The state of Missouri declared Joseph Paul Franklin dead at 5:17 a.m. MST Wednesday.

It wasn't long before the sltrib.com webmaster began receiving emails from readers wondering why we hadn't yet updated our story about the serial killer, whose deadly path included Salt Lake City, where he killed 18-year-old David Martin and 20-year-old Ted Fields as they were leaving Liberty Park on Aug. 20, 1980.

This is the world we live in nowadays.

Readers expect us to deliver news immediately, and we do our best to accommodate.

In the case of Franklin's execution, we were relying on the Associated Press in Missouri, which moved a one-sentence alert at 5:23 a.m., and a brief story at 5:27 a.m.

Do we wish we had posted the story online immediately after AP moved it? Of course.

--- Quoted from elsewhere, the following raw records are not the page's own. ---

First-principles data

interstitial O near the a-Al₂O₃/a-InGa₃Zn₂O₈ interface, 0.9 Å into the amorphous InGa3Zn2O8 from interface 2, bonded to 1 Al + 1 In + 1 O at charge +2, bonded to 1 Ga + 1 In + 1 Zn at charge -2 by HSE06 (remark: one site in one model; a metastable level; the glass itself may hold the carrier; this method missed its lab check; includes rebonding) → vertical defect level above the valence band edge of amorphous InGa₃Zn₂O₈, charge state +1 to 0 2.84 eV, E(q = 0, geometry of q = +1) − E(q = 0, relaxed geometry) 2.22 eV, ΔQ between the relaxed geometries of charge states +1 and 0 13.8 amu^½ Å
interstitial H near the a-HfO₂/a-InGa₃Zn₂O₈ interface, depth of 0.9 Å in amorphous InGa₃Zn₂O₈ from interface 1, 1 O neighbor(s) in charge state +1, 1 O neighbor(s) in charge state -1 by HSE06 (remark: one site in one model; one charge is only metastable; includes a wider rearrangement of the stack; the H stays a proton, with its electrons on the stack's own atoms; this method missed its lab check; includes rebonding) → vertical defect level above the valence band edge of amorphous InGa₃Zn₂O₈, charge state 0 to +1 2.03 eV, E(q = +1, geometry of q = 0) − E(q = +1, relaxed geometry) 3.10 eV, ΔQ between the relaxed geometries of charge states +1 and 0 16.1 amu^½ Å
Computed values

| formula | case | method | remark | result |
|---|---|---|---|---|
| a-InGaZnO₄ | Zn atom (with a share of the trapped electrons; neighbours O at 1.99, 2.00 and 2.02 Å; nearest metal Ga at 2.44 Å; 1.86 Å from the defect) at an O vacancy holding one H (charge -1; as H on metal; the missing O was bonded to 3 In and 1 Ga; nearest metals Ga at 1.5 Å, Zn at 1.9 Å, Ga at 2.2 Å, Zn at 3.2 Å and Ga at 3.3 Å) | HSE06 on r2SCAN geometries | such values missed their lab check; a learned potential made the glass; metals trap two of the electrons, and in HSE06 such forms are almost never as stable as charge +1 | electric quadrupole interaction constant C_Q(⁶⁷Zn) -19.9 MHz; EFG asymmetry parameter η 0.44 |
| C-for-Si substitution at the CSL interface of tetragonal MoSi₂(110) and TiN(111) (Ti-terminated) | one solute atom per 0.71 nm², matched at 4:9 surface cells, rotated by 0.1°, TiN strained by 0.9% and 0.6% | r²SCAN | this method missed its lab check; an idealized interface, with no sites tried inside the TiN; the conductor would break within itself first | Rice-Wang embrittlement energy per solute atom, signed negative for embrittlers and positive for cohesion enhancers, solute ending up on the MoSi₂ fracture surface 0.46 eV; change in work of separation per unit area, solute on the MoSi₂ fracture surface 0.10 J/m^2 |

The reality is that we guessed wrong, not thinking Missouri would execute Franklin so early Wednesday with two federal judges having issued stays that still were in place at our 11:20 p.m. Tuesday print deadline.

Our first online reporter/editor arrived at his usual 6 a.m. start time and posted our first Franklin story as soon as he was able.

By 8:30 a.m., the story had already been updated multiple times to include photos, more detail about the execution, information about his Utah crimes, perspective from a Utah victim's family and links to an interactive timeline and the court rulings that ultimately Franklin's fate.

Franklin had been scheduled for execution at 12:01 a.m. Wednesday before the stays were ordered.

In the preceding hours Tuesday, we updated the Franklin story at sltrib.com 15 times as we received court ruling updates and reaction from Franklin victims and their families from reporter Brooke Adams and correspondent Peg McEntee.

Adams and photographer Scott Sommerdorf were in Mississippi Wednesday with Johnnie Mae Martin, the mother of Salt Lake City victim David Martin.

They'll continue to report the story, and we'll continue to update it throughout the day before a final version is prepared for Thursday's print edition.